### Your assignment
Copy every line of the material precisely.

### Data provided
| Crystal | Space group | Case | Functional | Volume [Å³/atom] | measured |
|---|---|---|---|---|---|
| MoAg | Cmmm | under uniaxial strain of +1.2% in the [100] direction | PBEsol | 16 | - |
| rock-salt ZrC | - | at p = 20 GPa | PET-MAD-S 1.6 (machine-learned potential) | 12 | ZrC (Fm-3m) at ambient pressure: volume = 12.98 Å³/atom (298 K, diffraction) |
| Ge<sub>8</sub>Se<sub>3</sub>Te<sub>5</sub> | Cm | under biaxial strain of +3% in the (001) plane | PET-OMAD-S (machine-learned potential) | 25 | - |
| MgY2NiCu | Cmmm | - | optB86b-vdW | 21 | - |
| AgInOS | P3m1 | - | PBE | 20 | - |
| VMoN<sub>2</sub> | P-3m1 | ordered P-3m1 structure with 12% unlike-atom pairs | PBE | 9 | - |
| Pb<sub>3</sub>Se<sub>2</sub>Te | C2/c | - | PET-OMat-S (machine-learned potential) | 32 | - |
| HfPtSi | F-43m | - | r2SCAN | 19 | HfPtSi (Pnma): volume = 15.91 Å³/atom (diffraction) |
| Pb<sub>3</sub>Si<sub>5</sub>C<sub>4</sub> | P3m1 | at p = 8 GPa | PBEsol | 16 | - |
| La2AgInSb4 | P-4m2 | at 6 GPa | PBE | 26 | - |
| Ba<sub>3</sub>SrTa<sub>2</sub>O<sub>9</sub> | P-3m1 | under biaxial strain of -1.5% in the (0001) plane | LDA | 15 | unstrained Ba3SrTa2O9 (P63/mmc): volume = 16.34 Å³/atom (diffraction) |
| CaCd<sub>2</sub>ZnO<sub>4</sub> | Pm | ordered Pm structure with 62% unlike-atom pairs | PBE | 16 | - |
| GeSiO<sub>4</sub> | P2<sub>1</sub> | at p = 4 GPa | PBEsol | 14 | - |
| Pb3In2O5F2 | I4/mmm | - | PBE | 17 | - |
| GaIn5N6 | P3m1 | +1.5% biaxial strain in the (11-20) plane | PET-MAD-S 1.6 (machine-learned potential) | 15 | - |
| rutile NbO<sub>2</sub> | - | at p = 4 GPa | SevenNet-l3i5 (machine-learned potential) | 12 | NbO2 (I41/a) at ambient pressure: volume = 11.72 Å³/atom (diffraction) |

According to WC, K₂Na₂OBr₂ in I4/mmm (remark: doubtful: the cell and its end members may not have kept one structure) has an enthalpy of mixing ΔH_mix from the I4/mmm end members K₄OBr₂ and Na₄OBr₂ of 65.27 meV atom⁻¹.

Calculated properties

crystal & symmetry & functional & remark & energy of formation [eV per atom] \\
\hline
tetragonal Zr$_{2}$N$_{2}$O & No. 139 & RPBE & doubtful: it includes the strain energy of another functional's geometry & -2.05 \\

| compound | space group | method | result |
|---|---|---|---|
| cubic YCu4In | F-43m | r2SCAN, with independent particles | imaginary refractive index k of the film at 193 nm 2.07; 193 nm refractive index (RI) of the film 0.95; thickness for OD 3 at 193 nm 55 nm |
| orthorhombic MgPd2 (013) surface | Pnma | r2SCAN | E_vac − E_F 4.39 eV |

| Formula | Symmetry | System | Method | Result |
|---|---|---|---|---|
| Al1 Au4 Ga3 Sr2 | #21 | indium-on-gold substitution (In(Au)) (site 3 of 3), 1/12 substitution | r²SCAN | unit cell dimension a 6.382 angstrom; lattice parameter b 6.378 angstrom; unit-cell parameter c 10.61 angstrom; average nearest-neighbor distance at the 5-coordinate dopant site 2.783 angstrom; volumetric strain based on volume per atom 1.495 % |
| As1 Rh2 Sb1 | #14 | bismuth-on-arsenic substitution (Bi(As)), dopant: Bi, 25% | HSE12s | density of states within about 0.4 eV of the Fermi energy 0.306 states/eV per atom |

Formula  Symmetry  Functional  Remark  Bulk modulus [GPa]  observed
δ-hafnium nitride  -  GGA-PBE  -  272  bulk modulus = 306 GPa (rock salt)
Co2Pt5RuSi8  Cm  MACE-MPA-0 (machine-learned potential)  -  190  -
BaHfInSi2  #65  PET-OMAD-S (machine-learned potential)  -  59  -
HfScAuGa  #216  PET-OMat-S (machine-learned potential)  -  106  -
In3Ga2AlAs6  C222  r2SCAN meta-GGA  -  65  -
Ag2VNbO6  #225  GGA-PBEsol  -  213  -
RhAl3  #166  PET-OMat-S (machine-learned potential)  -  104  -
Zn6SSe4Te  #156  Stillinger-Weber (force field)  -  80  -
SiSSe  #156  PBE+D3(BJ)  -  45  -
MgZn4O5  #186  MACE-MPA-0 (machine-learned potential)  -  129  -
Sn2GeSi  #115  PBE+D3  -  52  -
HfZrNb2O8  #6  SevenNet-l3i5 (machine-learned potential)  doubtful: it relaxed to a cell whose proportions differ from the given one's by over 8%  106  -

### Answer for the task
| Crystal | Space group | Case | Functional | Volume [Å³/atom] | measured |
|---|---|---|---|---|---|
| MoAg | Cmmm | under uniaxial strain of +1.2% in the [100] direction | PBEsol | 16 | - |
| rock-salt ZrC | - | at p = 20 GPa | PET-MAD-S 1.6 (machine-learned potential) | 12 | ZrC (Fm-3m) at ambient pressure: volume = 12.98 Å³/atom (298 K, diffraction) |
| Ge<sub>8</sub>Se<sub>3</sub>Te<sub>5</sub> | Cm | under biaxial strain of +3% in the (001) plane | PET-OMAD-S (machine-learned potential) | 25 | - |
| MgY2NiCu | Cmmm | - | optB86b-vdW | 21 | - |
| AgInOS | P3m1 | - | PBE | 20 | - |
| VMoN<sub>2</sub> | P-3m1 | ordered P-3m1 structure with 12% unlike-atom pairs | PBE | 9 | - |
| Pb<sub>3</sub>Se<sub>2</sub>Te | C2/c | - | PET-OMat-S (machine-learned potential) | 32 | - |
| HfPtSi | F-43m | - | r2SCAN | 19 | HfPtSi (Pnma): volume = 15.91 Å³/atom (diffraction) |
| Pb<sub>3</sub>Si<sub>5</sub>C<sub>4</sub> | P3m1 | at p = 8 GPa | PBEsol | 16 | - |
| La2AgInSb4 | P-4m2 | at 6 GPa | PBE | 26 | - |
| Ba<sub>3</sub>SrTa<sub>2</sub>O<sub>9</sub> | P-3m1 | under biaxial strain of -1.5% in the (0001) plane | LDA | 15 | unstrained Ba3SrTa2O9 (P63/mmc): volume = 16.34 Å³/atom (diffraction) |
| CaCd<sub>2</sub>ZnO<sub>4</sub> | Pm | ordered Pm structure with 62% unlike-atom pairs | PBE | 16 | - |
| GeSiO<sub>4</sub> | P2<sub>1</sub> | at p = 4 GPa | PBEsol | 14 | - |
| Pb3In2O5F2 | I4/mmm | - | PBE | 17 | - |
| GaIn5N6 | P3m1 | +1.5% biaxial strain in the (11-20) plane | PET-MAD-S 1.6 (machine-learned potential) | 15 | - |
| rutile NbO<sub>2</sub> | - | at p = 4 GPa | SevenNet-l3i5 (machine-learned potential) | 12 | NbO2 (I41/a) at ambient pressure: volume = 11.72 Å³/atom (diffraction) |

According to WC, K₂Na₂OBr₂ in I4/mmm (remark: doubtful: the cell and its end members may not have kept one structure) has an enthalpy of mixing ΔH_mix from the I4/mmm end members K₄OBr₂ and Na₄OBr₂ of 65.27 meV atom⁻¹.

Calculated properties

crystal & symmetry & functional & remark & energy of formation [eV per atom] \\
\hline
tetragonal Zr$_{2}$N$_{2}$O & No. 139 & RPBE & doubtful: it includes the strain energy of another functional's geometry & -2.05 \\

| compound | space group | method | result |
|---|---|---|---|
| cubic YCu4In | F-43m | r2SCAN, with independent particles | imaginary refractive index k of the film at 193 nm 2.07; 193 nm refractive index (RI) of the film 0.95; thickness for OD 3 at 193 nm 55 nm |
| orthorhombic MgPd2 (013) surface | Pnma | r2SCAN | E_vac − E_F 4.39 eV |

| Formula | Symmetry | System | Method | Result |
|---|---|---|---|---|
| Al1 Au4 Ga3 Sr2 | #21 | indium-on-gold substitution (In(Au)) (site 3 of 3), 1/12 substitution | r²SCAN | unit cell dimension a 6.382 angstrom; lattice parameter b 6.378 angstrom; unit-cell parameter c 10.61 angstrom; average nearest-neighbor distance at the 5-coordinate dopant site 2.783 angstrom; volumetric strain based on volume per atom 1.495 % |
| As1 Rh2 Sb1 | #14 | bismuth-on-arsenic substitution (Bi(As)), dopant: Bi, 25% | HSE12s | density of states within about 0.4 eV of the Fermi energy 0.306 states/eV per atom |

Formula  Symmetry  Functional  Remark  Bulk modulus [GPa]  observed
δ-hafnium nitride  -  GGA-PBE  -  272  bulk modulus = 306 GPa (rock salt)
Co2Pt5RuSi8  Cm  MACE-MPA-0 (machine-learned potential)  -  190  -
BaHfInSi2  #65  PET-OMAD-S (machine-learned potential)  -  59  -
HfScAuGa  #216  PET-OMat-S (machine-learned potential)  -  106  -
In3Ga2AlAs6  C222  r2SCAN meta-GGA  -  65  -
Ag2VNbO6  #225  GGA-PBEsol  -  213  -
RhAl3  #166  PET-OMat-S (machine-learned potential)  -  104  -
Zn6SSe4Te  #156  Stillinger-Weber (force field)  -  80  -
SiSSe  #156  PBE+D3(BJ)  -  45  -
MgZn4O5  #186  MACE-MPA-0 (machine-learned potential)  -  129  -
Sn2GeSi  #115  PBE+D3  -  52  -
HfZrNb2O8  #6  SevenNet-l3i5 (machine-learned potential)  doubtful: it relaxed to a cell whose proportions differ from the given one's by over 8%  106  -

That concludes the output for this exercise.